If a line in the data below includes the string "structures", please return a copy of it.

◆ ◆ ◆

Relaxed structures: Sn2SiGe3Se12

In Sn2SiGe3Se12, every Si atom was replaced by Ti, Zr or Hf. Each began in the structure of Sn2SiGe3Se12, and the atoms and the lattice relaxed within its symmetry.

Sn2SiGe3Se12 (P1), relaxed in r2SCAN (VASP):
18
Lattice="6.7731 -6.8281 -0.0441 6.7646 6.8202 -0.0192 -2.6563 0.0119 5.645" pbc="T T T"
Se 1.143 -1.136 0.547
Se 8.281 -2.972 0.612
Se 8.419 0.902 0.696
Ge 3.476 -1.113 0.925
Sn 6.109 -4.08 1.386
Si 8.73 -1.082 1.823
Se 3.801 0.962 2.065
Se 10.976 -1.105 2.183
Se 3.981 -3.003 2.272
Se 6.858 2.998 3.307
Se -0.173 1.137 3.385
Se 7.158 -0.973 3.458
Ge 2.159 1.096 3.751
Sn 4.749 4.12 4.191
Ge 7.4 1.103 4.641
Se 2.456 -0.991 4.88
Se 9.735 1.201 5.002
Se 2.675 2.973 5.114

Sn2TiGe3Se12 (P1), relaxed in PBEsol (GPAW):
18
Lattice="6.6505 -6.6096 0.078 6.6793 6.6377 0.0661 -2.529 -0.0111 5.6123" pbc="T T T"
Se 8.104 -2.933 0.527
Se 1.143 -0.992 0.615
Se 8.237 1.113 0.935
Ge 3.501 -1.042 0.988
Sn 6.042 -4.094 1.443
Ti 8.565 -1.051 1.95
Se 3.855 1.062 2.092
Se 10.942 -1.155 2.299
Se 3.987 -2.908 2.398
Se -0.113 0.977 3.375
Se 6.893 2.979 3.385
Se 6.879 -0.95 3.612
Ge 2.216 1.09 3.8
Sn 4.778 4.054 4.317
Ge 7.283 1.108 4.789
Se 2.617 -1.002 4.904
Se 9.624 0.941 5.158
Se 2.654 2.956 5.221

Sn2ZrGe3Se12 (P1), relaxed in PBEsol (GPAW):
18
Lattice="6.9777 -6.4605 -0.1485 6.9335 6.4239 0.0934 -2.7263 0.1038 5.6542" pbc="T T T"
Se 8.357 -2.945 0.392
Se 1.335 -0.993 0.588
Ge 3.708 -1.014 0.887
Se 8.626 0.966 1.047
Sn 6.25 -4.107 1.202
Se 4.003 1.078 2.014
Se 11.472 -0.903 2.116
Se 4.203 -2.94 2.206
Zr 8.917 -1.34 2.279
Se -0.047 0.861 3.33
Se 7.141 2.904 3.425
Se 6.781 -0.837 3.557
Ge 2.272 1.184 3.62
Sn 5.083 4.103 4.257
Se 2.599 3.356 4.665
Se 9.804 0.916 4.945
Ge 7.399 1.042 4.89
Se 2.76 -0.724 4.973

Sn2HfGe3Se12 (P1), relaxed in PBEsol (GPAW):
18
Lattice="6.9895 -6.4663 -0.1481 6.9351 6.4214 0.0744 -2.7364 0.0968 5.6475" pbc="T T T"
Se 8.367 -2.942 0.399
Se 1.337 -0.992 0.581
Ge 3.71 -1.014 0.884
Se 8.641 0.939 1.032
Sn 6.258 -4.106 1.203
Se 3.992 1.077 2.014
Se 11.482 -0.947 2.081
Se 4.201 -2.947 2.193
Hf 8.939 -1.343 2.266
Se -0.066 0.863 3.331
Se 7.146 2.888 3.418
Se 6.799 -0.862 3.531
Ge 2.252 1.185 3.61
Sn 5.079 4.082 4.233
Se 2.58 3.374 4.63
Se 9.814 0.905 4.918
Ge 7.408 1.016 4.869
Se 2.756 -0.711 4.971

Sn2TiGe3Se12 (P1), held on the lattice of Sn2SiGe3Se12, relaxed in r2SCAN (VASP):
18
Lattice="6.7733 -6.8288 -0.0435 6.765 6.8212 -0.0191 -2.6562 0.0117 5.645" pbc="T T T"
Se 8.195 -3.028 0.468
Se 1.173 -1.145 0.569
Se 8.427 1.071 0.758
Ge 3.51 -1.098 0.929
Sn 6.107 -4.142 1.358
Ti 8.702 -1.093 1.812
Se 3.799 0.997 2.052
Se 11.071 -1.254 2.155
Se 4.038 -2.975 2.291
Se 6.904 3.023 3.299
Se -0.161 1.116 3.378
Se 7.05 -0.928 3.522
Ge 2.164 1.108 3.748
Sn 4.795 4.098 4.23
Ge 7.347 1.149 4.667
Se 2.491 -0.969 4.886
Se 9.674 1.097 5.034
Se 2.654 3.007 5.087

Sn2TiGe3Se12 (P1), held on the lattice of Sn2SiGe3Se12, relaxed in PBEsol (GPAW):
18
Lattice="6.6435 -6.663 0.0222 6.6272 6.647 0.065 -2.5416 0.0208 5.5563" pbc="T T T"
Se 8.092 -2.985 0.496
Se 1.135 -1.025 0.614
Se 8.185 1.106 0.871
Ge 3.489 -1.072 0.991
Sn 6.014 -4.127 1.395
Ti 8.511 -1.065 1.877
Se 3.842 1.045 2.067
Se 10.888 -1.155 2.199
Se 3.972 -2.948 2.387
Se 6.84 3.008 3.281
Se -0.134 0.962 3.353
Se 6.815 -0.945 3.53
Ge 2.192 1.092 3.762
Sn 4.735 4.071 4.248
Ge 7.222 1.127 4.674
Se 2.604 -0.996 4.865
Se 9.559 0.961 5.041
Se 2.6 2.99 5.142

◆ ◆ ◆

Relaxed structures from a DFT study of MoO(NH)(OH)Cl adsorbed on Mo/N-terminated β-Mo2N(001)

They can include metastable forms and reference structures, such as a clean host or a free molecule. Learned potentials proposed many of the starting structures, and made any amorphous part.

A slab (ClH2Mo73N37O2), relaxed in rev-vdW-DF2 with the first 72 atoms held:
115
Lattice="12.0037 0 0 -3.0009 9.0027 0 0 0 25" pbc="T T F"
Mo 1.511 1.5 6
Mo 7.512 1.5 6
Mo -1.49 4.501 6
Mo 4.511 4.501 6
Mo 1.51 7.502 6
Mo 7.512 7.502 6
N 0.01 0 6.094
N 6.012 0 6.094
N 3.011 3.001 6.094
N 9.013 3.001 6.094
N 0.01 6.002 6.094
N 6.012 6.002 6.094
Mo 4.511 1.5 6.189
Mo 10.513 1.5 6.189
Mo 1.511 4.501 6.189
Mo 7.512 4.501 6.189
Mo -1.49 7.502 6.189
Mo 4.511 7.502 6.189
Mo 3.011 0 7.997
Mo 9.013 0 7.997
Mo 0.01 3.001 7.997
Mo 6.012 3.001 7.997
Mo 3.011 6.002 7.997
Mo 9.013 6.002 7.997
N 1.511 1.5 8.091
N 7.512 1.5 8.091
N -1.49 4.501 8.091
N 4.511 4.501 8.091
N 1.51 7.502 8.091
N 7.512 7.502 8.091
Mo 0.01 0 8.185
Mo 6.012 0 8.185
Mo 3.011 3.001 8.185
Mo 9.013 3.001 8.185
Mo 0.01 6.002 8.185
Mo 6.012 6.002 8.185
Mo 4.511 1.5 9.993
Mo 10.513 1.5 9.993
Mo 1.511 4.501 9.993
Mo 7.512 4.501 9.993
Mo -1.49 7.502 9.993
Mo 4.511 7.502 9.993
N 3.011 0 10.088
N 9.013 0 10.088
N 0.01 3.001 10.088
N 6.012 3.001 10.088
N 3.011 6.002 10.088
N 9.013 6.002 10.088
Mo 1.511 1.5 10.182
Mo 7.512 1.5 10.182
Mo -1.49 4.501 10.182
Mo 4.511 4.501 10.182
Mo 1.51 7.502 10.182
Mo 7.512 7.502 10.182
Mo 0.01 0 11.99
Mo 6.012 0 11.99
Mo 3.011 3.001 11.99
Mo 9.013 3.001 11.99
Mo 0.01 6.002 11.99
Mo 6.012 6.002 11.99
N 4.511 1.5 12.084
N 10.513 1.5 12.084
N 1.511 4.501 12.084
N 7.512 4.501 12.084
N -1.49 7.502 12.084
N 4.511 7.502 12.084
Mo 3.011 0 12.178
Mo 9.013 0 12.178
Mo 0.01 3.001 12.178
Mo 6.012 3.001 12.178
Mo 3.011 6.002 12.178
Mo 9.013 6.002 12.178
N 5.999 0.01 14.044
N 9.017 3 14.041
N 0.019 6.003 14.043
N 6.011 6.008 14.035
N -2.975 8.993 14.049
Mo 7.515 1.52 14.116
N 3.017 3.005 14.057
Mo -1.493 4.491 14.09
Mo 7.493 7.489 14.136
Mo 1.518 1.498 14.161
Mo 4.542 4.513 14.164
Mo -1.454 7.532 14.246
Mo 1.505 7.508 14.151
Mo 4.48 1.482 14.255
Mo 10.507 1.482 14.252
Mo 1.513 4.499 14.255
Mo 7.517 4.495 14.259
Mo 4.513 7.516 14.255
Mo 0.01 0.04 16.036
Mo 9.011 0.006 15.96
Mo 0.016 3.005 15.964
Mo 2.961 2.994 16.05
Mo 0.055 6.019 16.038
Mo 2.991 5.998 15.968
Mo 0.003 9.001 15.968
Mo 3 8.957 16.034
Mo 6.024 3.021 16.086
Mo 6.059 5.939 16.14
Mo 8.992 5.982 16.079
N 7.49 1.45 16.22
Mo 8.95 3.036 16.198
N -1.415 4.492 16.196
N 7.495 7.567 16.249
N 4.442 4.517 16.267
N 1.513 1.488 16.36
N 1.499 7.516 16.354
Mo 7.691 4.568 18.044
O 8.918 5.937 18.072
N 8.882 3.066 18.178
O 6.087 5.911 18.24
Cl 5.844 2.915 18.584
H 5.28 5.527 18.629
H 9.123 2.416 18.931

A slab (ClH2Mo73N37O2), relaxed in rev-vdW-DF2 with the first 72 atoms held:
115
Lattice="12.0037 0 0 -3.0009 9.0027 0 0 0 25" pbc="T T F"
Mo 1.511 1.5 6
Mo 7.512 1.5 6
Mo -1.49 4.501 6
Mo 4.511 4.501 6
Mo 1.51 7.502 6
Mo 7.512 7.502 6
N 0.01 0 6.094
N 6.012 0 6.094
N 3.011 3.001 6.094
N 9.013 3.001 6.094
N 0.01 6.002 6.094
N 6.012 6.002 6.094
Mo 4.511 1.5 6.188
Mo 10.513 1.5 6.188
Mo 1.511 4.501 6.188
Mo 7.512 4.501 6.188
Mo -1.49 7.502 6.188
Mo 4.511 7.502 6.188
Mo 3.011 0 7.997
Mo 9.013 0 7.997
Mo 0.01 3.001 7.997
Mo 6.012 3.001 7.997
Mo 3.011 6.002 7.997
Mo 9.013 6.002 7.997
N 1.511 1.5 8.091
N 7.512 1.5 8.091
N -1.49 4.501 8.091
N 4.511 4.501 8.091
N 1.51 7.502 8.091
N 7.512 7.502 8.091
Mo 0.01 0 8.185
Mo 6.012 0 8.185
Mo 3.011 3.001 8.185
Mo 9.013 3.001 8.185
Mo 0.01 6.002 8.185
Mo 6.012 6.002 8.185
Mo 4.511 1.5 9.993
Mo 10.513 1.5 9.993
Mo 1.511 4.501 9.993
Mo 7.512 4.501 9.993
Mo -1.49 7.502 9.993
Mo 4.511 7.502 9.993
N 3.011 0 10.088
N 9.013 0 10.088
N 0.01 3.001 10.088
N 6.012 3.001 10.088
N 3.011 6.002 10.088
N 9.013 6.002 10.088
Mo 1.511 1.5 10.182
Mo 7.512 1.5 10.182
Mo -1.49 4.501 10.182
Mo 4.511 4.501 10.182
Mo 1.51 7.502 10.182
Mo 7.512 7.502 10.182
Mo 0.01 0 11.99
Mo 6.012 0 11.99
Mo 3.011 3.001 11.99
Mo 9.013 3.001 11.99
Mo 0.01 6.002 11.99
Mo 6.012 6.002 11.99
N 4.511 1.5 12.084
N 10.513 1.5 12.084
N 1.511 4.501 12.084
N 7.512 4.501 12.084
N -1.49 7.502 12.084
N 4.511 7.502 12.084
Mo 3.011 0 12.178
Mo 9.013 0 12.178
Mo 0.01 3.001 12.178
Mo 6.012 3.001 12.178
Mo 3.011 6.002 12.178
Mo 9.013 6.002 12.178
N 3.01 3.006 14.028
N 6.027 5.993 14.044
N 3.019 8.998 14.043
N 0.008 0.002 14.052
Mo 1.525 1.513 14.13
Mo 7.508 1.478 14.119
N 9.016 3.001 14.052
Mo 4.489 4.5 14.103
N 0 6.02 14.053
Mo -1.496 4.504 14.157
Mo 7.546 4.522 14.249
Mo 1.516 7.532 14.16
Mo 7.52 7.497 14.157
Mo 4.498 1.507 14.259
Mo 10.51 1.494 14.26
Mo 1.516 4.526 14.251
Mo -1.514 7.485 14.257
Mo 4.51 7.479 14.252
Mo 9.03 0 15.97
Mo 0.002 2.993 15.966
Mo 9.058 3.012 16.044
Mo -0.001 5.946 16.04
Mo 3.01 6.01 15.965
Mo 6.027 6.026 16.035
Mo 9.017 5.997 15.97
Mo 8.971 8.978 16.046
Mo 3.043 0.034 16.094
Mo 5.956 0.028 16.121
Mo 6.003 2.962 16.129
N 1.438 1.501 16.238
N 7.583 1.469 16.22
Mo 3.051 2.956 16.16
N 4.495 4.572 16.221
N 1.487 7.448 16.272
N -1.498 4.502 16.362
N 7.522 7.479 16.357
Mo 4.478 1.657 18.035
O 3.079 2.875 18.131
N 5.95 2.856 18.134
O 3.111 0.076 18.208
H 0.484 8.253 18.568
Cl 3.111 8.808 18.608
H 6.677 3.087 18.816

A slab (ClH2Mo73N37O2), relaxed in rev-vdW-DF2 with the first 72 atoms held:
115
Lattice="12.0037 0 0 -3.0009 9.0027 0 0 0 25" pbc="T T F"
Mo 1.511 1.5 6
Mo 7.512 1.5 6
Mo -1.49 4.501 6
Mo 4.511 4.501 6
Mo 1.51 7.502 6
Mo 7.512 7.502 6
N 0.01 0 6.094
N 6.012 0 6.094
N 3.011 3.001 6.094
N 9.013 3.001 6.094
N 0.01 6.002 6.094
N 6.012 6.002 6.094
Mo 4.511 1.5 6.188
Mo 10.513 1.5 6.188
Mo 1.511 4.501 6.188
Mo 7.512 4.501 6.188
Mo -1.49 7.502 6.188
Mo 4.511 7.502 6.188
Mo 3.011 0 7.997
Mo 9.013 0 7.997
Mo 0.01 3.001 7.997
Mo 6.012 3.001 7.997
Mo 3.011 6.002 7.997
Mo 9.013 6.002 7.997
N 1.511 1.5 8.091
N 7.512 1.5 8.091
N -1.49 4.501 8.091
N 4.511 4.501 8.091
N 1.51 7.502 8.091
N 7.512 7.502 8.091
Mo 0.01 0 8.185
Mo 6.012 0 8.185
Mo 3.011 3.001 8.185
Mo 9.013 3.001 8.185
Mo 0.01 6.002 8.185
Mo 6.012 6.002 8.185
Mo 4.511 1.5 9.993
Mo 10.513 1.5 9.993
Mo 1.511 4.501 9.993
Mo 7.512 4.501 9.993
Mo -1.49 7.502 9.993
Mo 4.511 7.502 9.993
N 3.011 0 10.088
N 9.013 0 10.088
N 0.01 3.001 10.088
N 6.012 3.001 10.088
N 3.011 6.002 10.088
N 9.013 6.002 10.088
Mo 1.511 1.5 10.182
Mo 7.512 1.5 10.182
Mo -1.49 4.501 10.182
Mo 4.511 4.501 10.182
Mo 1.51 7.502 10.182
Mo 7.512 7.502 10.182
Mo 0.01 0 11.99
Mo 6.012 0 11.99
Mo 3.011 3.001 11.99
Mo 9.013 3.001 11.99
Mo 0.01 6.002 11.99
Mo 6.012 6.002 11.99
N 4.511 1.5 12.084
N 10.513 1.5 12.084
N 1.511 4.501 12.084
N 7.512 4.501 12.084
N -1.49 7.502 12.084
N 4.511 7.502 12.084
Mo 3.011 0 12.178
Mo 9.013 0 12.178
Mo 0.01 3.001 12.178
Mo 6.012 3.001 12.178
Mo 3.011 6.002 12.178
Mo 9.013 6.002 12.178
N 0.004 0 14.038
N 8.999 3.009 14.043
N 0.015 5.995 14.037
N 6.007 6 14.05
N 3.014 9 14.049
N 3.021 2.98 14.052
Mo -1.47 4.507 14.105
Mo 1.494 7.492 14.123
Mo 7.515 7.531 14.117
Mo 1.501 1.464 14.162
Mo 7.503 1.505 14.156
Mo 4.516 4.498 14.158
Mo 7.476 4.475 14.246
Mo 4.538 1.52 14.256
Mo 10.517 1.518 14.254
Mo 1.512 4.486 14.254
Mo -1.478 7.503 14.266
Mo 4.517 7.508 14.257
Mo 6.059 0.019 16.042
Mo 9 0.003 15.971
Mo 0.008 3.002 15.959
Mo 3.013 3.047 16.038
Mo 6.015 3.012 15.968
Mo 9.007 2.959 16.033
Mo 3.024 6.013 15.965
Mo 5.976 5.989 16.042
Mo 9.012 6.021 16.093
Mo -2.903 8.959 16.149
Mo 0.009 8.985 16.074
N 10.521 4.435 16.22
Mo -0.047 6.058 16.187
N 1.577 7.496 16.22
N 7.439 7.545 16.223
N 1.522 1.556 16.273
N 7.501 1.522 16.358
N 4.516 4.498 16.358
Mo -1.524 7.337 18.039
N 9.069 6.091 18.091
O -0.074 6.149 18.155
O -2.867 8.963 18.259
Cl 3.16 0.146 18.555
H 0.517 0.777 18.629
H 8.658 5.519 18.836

◆ ◆ ◆

**Exercise response:**
Relaxed structures: Sn2SiGe3Se12
Relaxed structures from a DFT study of MoO(NH)(OH)Cl adsorbed on Mo/N-terminated β-Mo2N(001)
They can include metastable forms and reference structures, such as a clean host or a free molecule. Learned potentials proposed many of the starting structures, and made any amorphous part.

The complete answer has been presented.